Issue (i): whether the power of seizure and release on payment of money under section 14-B(8) of the Punjab General Sales Tax Act, 1948 was ultra vires the State Legislature.
Analysis: The power to legislate on taxes on sale or purchase of goods includes ancillary or incidental provisions for preventing evasion of tax, but such power does not extend to confiscatory or penal seizure of goods carried in transit merely because prescribed documents are not produced or contain an incorrect declaration. The impugned provision was held to be materially indistinguishable from the provision struck down by the Supreme Court in the Madras case, and the distinction between seizure and confiscation was rejected as insubstantial where the practical effect and monetary exaction were the same.

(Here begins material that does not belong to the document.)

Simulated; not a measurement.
{"formula": "La3GaO6", "space_group": "Cmc2_1", "property": "piezoelectric response", "method": {"name": "r²SCAN, from the Berry phases and stresses of strained cells, the Born charges and the vibrations at Γ, at 0 K", "program": "dft", "known_error": "In our tests of r²SCAN on three crystals like wurtzite, d₃₃ was 2 to 20% from the measured one, and a soft crystal's coefficients, or those whose electrons' and atoms' parts largely cancel, can be much further off."}, "notes": ["The coefficients are the independent ones of one domain, in Voigt's notation, with x along a and y in the plane of a and b. e is for a held strain, and d for a free crystal.", "The remaining notes are on the crystal's structure and ground state.", "The gap in r²SCAN is typically 20 to 30% too narrow, by our tests."], "values": {"largest_longitudinal_e_C_per_m2": 0.09, "largest_longitudinal_d_pC_per_N": 1.8, "largest_shear_d_pC_per_N": 4.9, "size_of_hydrostatic_d_pC_per_N": 1.9, "largest_longitudinal_g_mV_m_per_N": 11.6, "largest_thickness_coupling_k2_percent": 0.0, "largest_shear_thickness_coupling_k2_percent": 0.6, "largest_clamped_film_e31f_C_per_m2": 0.35, "largest_harvesting_figure_GPa": 0.9, "e_C_per_m2": {"e15": 0.2, "e24": 0.09, "e31": -0.22, "e32": -0.38, "e33": -0.06}, "d_pC_per_N": {"d15": 4.9, "d24": 2.0, "d31": -0.7, "d32": -2.1, "d33": 0.9}, "elastic_constants_GPa": {"C11": 193, "C12": 75.3, "C13": 90.2, "C22": 191, "C23": 91.5, "C33": 230, "C44": 46.9, "C55": 40.6, "C66": 34.5}}, "structure": {"cell": {"a": 9.403, "b": 11.829, "c": 5.684}, "sites": [["La", "4a", 0, 0.1053, 0], ["La", "8b", 0.1937, 0.3929, 0.0375], ["Ga", "4a", 0, 0.3085, 0.5751], ["O", "4a", 0, 0.286, 0.2537], ["O", "4a", 0, 0.4547, 0.6992], ["O", "8b", 0.1516, 0.2402, 0.7364], ["O", "8b", 0.159, 0.0114, 0.2719]], "relaxed_in": "r²SCAN", "starting_structure": "a calculated one from the Materials Project"}, "ground_state": {"method": "r²SCAN", "program": "dft", "energy_above_hull_meV_per_atom": 0, "magnetic_order": "none"}, "notes_on_the_results": {"notes": ["The longitudinal e is largest in size along (x, y, z) = (0.00, 0.73, 0.69), at −0.09 C/m². Of that, −0.03 comes from the electrons with the atoms held, and −0.06 from the atoms' shifts, to which the vibration at 154 cm⁻¹ (56% O, 22% La and 22% Ga, by kinetic energy) gives −0.17.", "A plate's most nearly longitudinal thickness vibration has a coupling k² of under 0.1%, however the plate is cut. A shear thickness vibration's k² is up to 0.6%, with the normal along a.", "In a film that its substrate holds in the plane, the transverse coefficient e₃₁,f, which is the charge on its faces for a stretch in the plane, is up to 0.35 C/m² in size, with the film's normal along c. The harvesting figure e₃₁,f²/ε is up to 0.9 GPa, with the normal along c, where the film's relative permittivity is 16.5.", "In size, the largest longitudinal d is 1.8 pC/N, along (x, y, z) = (0.76, 0.00, 0.65). The largest voltage coefficient g of a plate with electrodes on its faces, which is d over the free crystal's permittivity, both along its normal, is 11.6 mV m/N, along (x, y, z) = (0.74, 0.00, 0.67). The largest shear coefficient of any cut is 4.9 pC/N in size, with the field along a, and the shear in a plane that contains the field. The hydrostatic coefficient, which is the polarisation that an equal pressure on all sides gives, is 1.9 pC/N in size. For a field along the polar axis, in whichever sense gives the larger result, the least of the three principal strain coefficients is −0.9 pC/N."]}, "run_times": {"this_property": ["r²SCAN DFPT Γ-point phonons, permittivity and Born charges with their ground state (20 atoms, 32 k-points, 128-point k-mesh for the field's response in a reduced basis): 9.5 min on 16 vCPUs (AMD EPYC).", "r²SCAN single point with Berry-phase polarisation, 7 runs (20 atoms, 80 k-points): 56 to 76 s each on 4 vCPUs (AMD EPYC), summing to 8.2 min.", "Together these used 3.1 vCPU-hours."]}}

Conclusion: The provision was ultra vires and any action taken under it was without authority of law.
Issue (ii): whether, on the facts, the officer-in-charge of the check post had jurisdiction to seize the goods and demand payment for their release.
Analysis: The statutory machinery was meant to prevent evasion of sales tax, but the record did not establish that any sales tax was payable on the goods in transit or that there was a deliberate attempt to evade tax. The goods were being moved from one office to a depot, and the incorrect valuation in the transit declaration, by itself, did not establish taxable liability or evasion. In the absence of a finding that the goods were liable to tax in the State, the officer could not assume jurisdiction to seize the goods or impose any sum for their release.
Conclusion: The officer had no jurisdiction to seize the goods or to demand any amount for their release.
Final Conclusion: The seizure and monetary exaction were quashed and the amount recovered was ordered to be refunded, with costs.
Ratio Decidendi: A transit seizure provision enacted as a revenue-evasion measure is valid only so far as it is ancillary to tax collection; it cannot authorise confiscatory seizure or monetary exaction in the absence of demonstrated tax liability or a legally sustainable basis for inferring evasion.